Data looks different after converting to realRatingMatrix

383 Views Asked by At

I am trying to work on a recommendation system in R. Data Set below: https://drive.google.com/file/d/1FVh-Xg3NBtzKgZHnDTi7IjaATW_fPmW9/view?usp=sharing

beer_data <- read.csv("beer_data.csv", stringsAsFactors = F)
library(recommenderlab)
r <- as(beer_data, "realRatingMatrix")

Now if we check the number of reviews in each object, both are not matching

nrow(beer_data)  # 475984
length(getRatings(r)) # 474560

And also range of rating is not matching :

> range(beer_data_master$review_overall)

[1] 0 5

> range(getRatings(r))

[1] 0 15

I have checked with other data set too, there is no issue appearing.

1

There are 1 best solutions below

0
On BEST ANSWER

I got the answer:

There are some users in the data who have rated the same beer more than once (twice/thrice... etc.).
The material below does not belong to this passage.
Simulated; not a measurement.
{"material": "amorphous Hf₅₀Si₅₀ oxide", "family": "amorphous high-κ oxides", "design": {"base": "Hf", "second": "Si", "second_percent": 50, "third": null, "third_percent": 0, "fourth": null, "fourth_percent": 0, "nitrogen": 0}, "nominal_atomic_percent": {"Hf": 16.67, "O": 66.67, "Si": 16.67}, "method": "One cell of this glass, which learned potentials quenched from the melt and DFT then relaxed. One cell's values scatter about the glass's. Springs kept the hot anions from pairing. So fast a quench leaves more disorder than a real glass has, and the composition may really crystallise or unmix. VASP then calculated the cells in r²SCAN+rVV10 at one k-point, without spin. A cell counts as relaxed if no force is over 0.15 eV/Å. A learned potential proposes how the ions follow a strain or a field, and directions in which it slides are pinned. That can leave one cell's modulus a fifth too high. The moduli are Voigt's averages, an upper bound. Neighbours are counted within 1.32 times the cation's usual distance to its three nearest anions, and their means are over the cations. The mean bond length averages each kind of bond's median. The formation energy is from the elements' crystals and molecules, whose runs had their own cutoff and k-meshes, with no correction. The electrons' responses are plain r²SCAN's. The spectrum is of independent electrons on a finer mesh, with the empty bands raised by HSE06's shift. Tauc's line is fitted where α is 30,000 to 200,000 per cm, and no gap is given where it ends well below the cells' lowest transitions. The index is at 633 nm, from ε∞ in a finite field, with that spectrum's dispersion.", "check_against_measurements": {"summary": "Against measurements on dense films and bulk glasses of oxides and oxynitrides, this method's mean error, and its root-mean-square error in a change, were: density 1% low and 5% (45 cases); Young's modulus 18% low and 21% (29 cases); index 1% high and 3% (34 cases); dielectric constant κ 3% low and 37% (76 cases); Tauc gap 13% low and 23% (31 cases, and 1 with no value). Over amorphous materials of all sorts, they were 1% high and 2% for 50 bond lengths, and 1% high and 13% for 53 coordination numbers. No formation energy or thermal conductivity was compared.", "properties": {"density": {"bar": "met", "least_change_taken_as_resolved": "12%"}, "Young's modulus": {"bar": "missed, with an error in a change of 21% (23% among films), against a bar of 11% and 64% for predicting no change", "least_change_taken_as_resolved": "26%"}, "refractive index": {"bar": "missed, with an error in a change of 4.1% among films, against a bar of 3.5% and 19% for predicting no change", "least_change_taken_as_resolved": "7%"}, "dielectric constant κ": {"bar": "missed, with an error in a change of 37% (45% among films), against a bar of 15% and 90% for predicting no change", "least_change_taken_as_resolved": "57%"}, "Tauc gap": {"bar": "missed, with an error in a change of 23%, against a bar of 9% and 39% for predicting no change", "least_change_taken_as_resolved": "26%"}, "mean bond length": {"bar": "missed, with an error in a change of 2.7% among films, against a bar of 2% and 22% for predicting no change", "least_change_taken_as_resolved": "4%"}, "mean coordination number": {"bar": "missed, with an error in a change of 13% (15% among films), against a bar of 10% and 69% for predicting no change", "least_change_taken_as_resolved": "17%"}}}, "atoms_in_the_cell": {"Hf": 17, "O": 68, "Si": 17}, "density_g_per_cm3": 5.45, "youngs_modulus_gpa": 69.421, "mean_coordination": 4.882, "mean_bond_length_angstrom": 1.889, "formation_energy_ev_per_atom": -3.287, "bulk_modulus_gpa": 50.656, "shear_modulus_gpa": 27.297, "failures": [], "structure_from_the_learned_potential": {"cubic_cell_side_angstrom": 11.206, "positions_angstrom": {"Hf": [[6.912, 4.276, 5.124], [5.84, 8.25, 3.492], [7.505, 2.987, 0.774], [5.085, 10.796, 9.782], [10.008, 4.066, 2.639], [1.772, 10.294, 0.159], [4.422, 10.011, 6.148], [3.968, 2.275, 1.734], [9.016, 9.532, 10.929], [1.437, 8.418, 5.341], [9.648, 10.516, 7.49], [9.201, 8.12, 2.802], [9.803, 0.791, 1.974], [3.194, 10.871, 2.969], [10.821, 5.953, 7.832], [1.347, 2.749, 4.371], [3.374, 8.371, 8.781]], "O": [[2.929, 8.449, 6.686], [11.057, 9.108, 10.965], [5.947, 0.032, 0.295], [3.196, 10.396, 9.858], [2.035, 6.707, 1.339], [1.144, 4.831, 8.354], [4.989, 9.7, 8.042], [2.641, 9.215, 1.794], [9.437, 2.654, 1.278], [8.172, 4.888, 1.178], [4.796, 8.319, 10.199], [9.302, 0.406, 10.935], [0.836, 1.512, 5.789], [9.864, 5.133, 6.247], [0.468, 10.859, 1.904], [2.755, 4.111, 4.949], [11.077, 2.33, 3.001], [3.746, 3.946, 8.918], [9.165, 9.906, 1.754], [10.973, 8.738, 3.643], [4.707, 1.415, 9.174], [4.452, 7.406, 2.378], [6.414, 9.79, 2.438], [8.091, 10.242, 6.324], [3.664, 4.053, 2.551], [0.22, 10.016, 6.267], [2.277, 7.522, 3.838], [5.345, 0.459, 5.656], [7.971, 2.583, 10.15], [10.608, 2.359, 9.475], [9.002, 6.008, 8.64], [0.335, 6.809, 5.829], [2.169, 4.77, 10.782], [5.551, 2.9, 0.84], [9.844, 6.302, 3.655], [8.357, 7.728, 6.785], [6.566, 6.571, 11.141], [0.369, 0.363, 8.049], [0.277, 7.778, 8.426], [2.724, 11.046, 6.629], [0.203, 6.457, 10.621], [5.274, 5.366, 4.404], [9.427, 9.396, 8.973], [7.15, 9.09, 10.342], [6.552, 7.097, 8.605], [7.151, 5.46, 6.65], [0.167, 4.838, 1.422], [5.99, 8.587, 5.638], [1.993, 8.415, 10.272], [2.713, 1.602, 3.422], [7.998, 8.58, 4.288], [4.057, 2.398, 6.848], [8.94, 7.493, 0.78], [4.238, 9.58, 4.11], [3.043, 0.518, 1.058], [10.121, 0.051, 3.849], [5.049, 0.765, 2.658], [7.263, 7.012, 2.517], [2.108, 2.066, 8.689], [0.164, 4.465, 4.263], [8.316, 3.919, 3.801], [1.6, 10.325, 4.192], [6.716, 2.689, 6.303], [3.156, 6.444, 8.836], [5.103, 2.927, 4.477], [7.617, 1.094, 1.991], [8.826, 0.857, 8.348], [0.895, 0.653, 10.602]], "Si": [[0.137, 10.314, 3.431], [0.739, 1.456, 9.249], [2.866, 7.644, 2.335], [10.629, 5.72, 4.963], [6.324, 0.081, 1.858], [0.469, 7.929, 10.02], [9.167, 1.588, 9.733], [1.168, 0.156, 6.583], [1.154, 5.647, 0.499], [7.698, 6.428, 1.052], [3.685, 2.415, 8.419], [6.29, 7.744, 10.058], [4.109, 4.263, 4.104], [5.31, 2.035, 5.887], [2.543, 4.996, 9.191], [7.765, 6.487, 7.705], [7.608, 8.806, 5.847]]}}, "structure_relaxed_by_dft": {"cubic_cell_side_angstrom": 11.191, "positions_angstrom": {"Hf": [[6.889, 4.266, 5.091], [5.822, 8.208, 3.499], [7.501, 2.986, 0.805], [5.106, 10.771, 9.773], [10.0, 4.074, 2.626], [1.769, 10.273, 0.16], [4.424, 9.976, 6.135], [3.938, 2.273, 1.751], [9.004, 9.535, 10.923], [1.431, 8.398, 5.335], [9.637, 10.506, 7.479], [9.189, 8.114, 2.794], [9.793, 0.8, 1.994], [3.196, 10.854, 2.976], [10.806, 5.937, 7.821], [1.344, 2.749, 4.374], [3.367, 8.381, 8.759]], "O": [[2.937, 8.439, 6.662], [11.035, 9.09, 10.963], [5.946, 0.038, 0.311], [3.212, 10.384, 9.865], [2.01, 6.719, 1.315], [1.165, 4.82, 8.312], [4.997, 9.687, 8.029], [2.645, 9.208, 1.793], [9.437, 2.654, 1.274], [8.189, 4.889, 1.175], [4.781, 8.312, 10.186], [9.29, 0.416, 10.935], [0.845, 1.501, 5.784], [9.848, 5.099, 6.242], [0.481, 10.835, 1.913], [2.739, 4.122, 4.973], [11.077, 2.33, 2.994], [3.766, 3.946, 8.887], [9.16, 9.903, 1.767], [10.952, 8.724, 3.655], [4.714, 1.407, 9.162], [4.447, 7.387, 2.351], [6.408, 9.765, 2.452], [8.061, 10.232, 6.326], [3.595, 4.06, 2.557], [0.222, 9.992, 6.268], [2.266, 7.5, 3.825], [5.311, 0.45, 5.595], [7.949, 2.584, 10.158], [10.594, 2.375, 9.473], [8.986, 5.993, 8.633], [0.308, 6.805, 5.828], [2.179, 4.763, 10.753], [5.552, 2.898, 0.914], [9.824, 6.285, 3.641], [8.367, 7.709, 6.77], [6.566, 6.56, 11.108], [0.366, 0.368, 8.05], [0.279, 7.778, 8.384], [2.728, 11.014, 6.655], [0.202, 6.443, 10.568], [5.258, 5.394, 4.373], [9.43, 9.385, 8.971], [7.135, 9.091, 10.321], [6.542, 7.105, 8.574], [7.133, 5.457, 6.618], [0.173, 4.826, 1.402], [5.984, 8.555, 5.643], [1.979, 8.42, 10.241], [2.711, 1.596, 3.441], [7.99, 8.558, 4.286], [4.053, 2.379, 6.828], [8.938, 7.491, 0.771], [4.225, 9.533, 4.104], [3.023, 0.525, 1.071], [10.119, 0.058, 3.868], [5.032, 0.756, 2.67], [7.254, 7.005, 2.502], [2.118, 2.065, 8.698], [0.164, 4.461, 4.257], [8.281, 3.897, 3.753], [1.608, 10.295, 4.202], [6.715, 2.666, 6.261], [3.152, 6.452, 8.816], [5.081, 2.954, 4.46], [7.612, 1.092, 2.011], [8.815, 0.853, 8.35], [0.885, 0.653, 10.605]], "Si": [[0.144, 10.299, 3.441], [0.739, 1.464, 9.251], [2.86, 7.633, 2.32], [10.601, 5.709, 4.959], [6.318, 0.078, 1.878], [0.457, 7.929, 9.984], [9.153, 1.599, 9.731], [1.173, 0.149, 6.59], [1.154, 5.641, 0.472], [7.696, 6.422, 1.038], [3.696, 2.408, 8.404], [6.275, 7.74, 10.033], [4.075, 4.297, 4.1], [5.298, 2.024, 5.853], [2.558, 4.994, 9.16], [7.753, 6.47, 7.687], [7.602, 8.79, 5.842]]}}, "run_times": ["melt and quench on the learned potential PET-MAD-S 1.6 (with VASP's single points, to correct its pressure), 6 runs (102 atoms): 4,829 to 7,569 s each on 4 vCPUs (AMD EPYC, Intel Xeon).", "r²SCAN+rVV10 relaxation in VASP, 6 runs (102 atoms): 262 to 833 s each on 16 vCPUs (AMD EPYC, Intel Xeon).", "r²SCAN response to a field in VASP, 4 runs (102 atoms): 853 to 3,850 s each on 16 vCPUs (AMD EPYC, Intel Xeon).", "r²SCAN+rVV10 force constants in VASP, 4 runs (102 atoms): 525 to 1,025 s each on 16 vCPUs (AMD EPYC).", "r²SCAN+rVV10 elastic constants in VASP, 6 runs (102 atoms): 899 to 1,337 s each on 16 vCPUs (AMD EPYC, Intel Xeon).", "HSE06 levels in VASP, 4 runs (102 atoms): 118 to 274 s each on 16 vCPUs (AMD EPYC, Intel Xeon).", "r²SCAN optical spectrum in VASP, 4 runs (102 atoms): 418 to 802 s each on 16 vCPUs (AMD EPYC, Intel Xeon)."]}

So recommenderLabs when coercing data into realRatingMatrix adds the rating of such rows and that's why value of ratings are more than 5 and length of getRatings is less than nrow of beer_data.

E.g. sample beer_data

beer_beerid, review_profilename, review_overall

19667, 57md, 3.5 19667, 57md, 4.0

so in realRatingMatrix for user="57md" and item = "19667" rating = 3.5+4 = 7.5 and 1 row gets reduced in realRatingMatrix.

And due to the same reason, non unique combination of beer_beerid and rating getting combined which is causing mismatch in count of rating in both objects, dataframe and realRatingMatrix.